EXERCISE AIM: Decide whether each of these statements agrees with the text about the search for sea vents, answering yes or no and quoting the words that settle it. 1. The hot water signal was found on the final planned drop of the day. 2. The sea is calm enough for the ROV to be deployed safely. 3. The depth at E5 rules out using the ROV.

PASSAGE TO READ:
The upshot is WE FOUND HOT WATER!. A huge rise of 0.2oC above ambient. That may sound ridiculously small but it is not to be sneered at. While vents in their many forms may pump out a lot of hot water, the sea is a very big place and the signal, especially temperature is attenuated fast. It was worthy of a cheer and on the last planned drop of the day too. We must be within mere metres of venting to get that signal.
Alas, normally we would be diving the spot tonight but the weather forecast is not good. The seas are too rough for the ROV to be deployed safely unless we want to play ping pong with £5mil of kit off the side of the ship. And worse news is that the weather is likely to be poor for a couple of days. I should not complain. We have had some extremely good weather and this is supposed to be the world’s roughest sea. The silver lining? Well we can CDT in worse weather than we can ROV and bad weather will assist in breaking up the pack ice over our southern sites.
We are currently steaming overnight back to E5. While it is too deep for the ROV we can zoom in further on the venting that we found during our last little excursion down here. Who knows, we may get into hot water down here too and then the champers just might start flowing (but only half a glass please, we have consumption limits and a breathalyser on board…probably a good thing then that current plans have us working Christmas day).
–Newsflash–
Scientists to face the apocalypse with the same stiff upper used to survive elusive vents and sea ice.
Scientists aboard the RRS James Cook breath a sigh of relief as the extra hours found in the longest day (December solstice in the Southern hemisphere), allows completion of a planned days work…..for once.

COLLECTED MATERIAL:
DFT results

formula, symmetry, functional, result, measured
rhombohedral SiTe2, R3, DD-RSH-CAM with spin-orbit coupling, "calculated bandgap difference (lowest direct − fundamental, DD-RSH-CAM) 0.19 eV", -
monoclinic W12PdY11O48, Pm, r2SCAN+U, bulk modulus K 183 GPa, -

SOLUTION FOR THIS TASK:
1. Yes: "on the last planned drop of the day too"
2. No: "The seas are too rough for the ROV to be deployed safely"
3. Yes: "it is too deep for the ROV"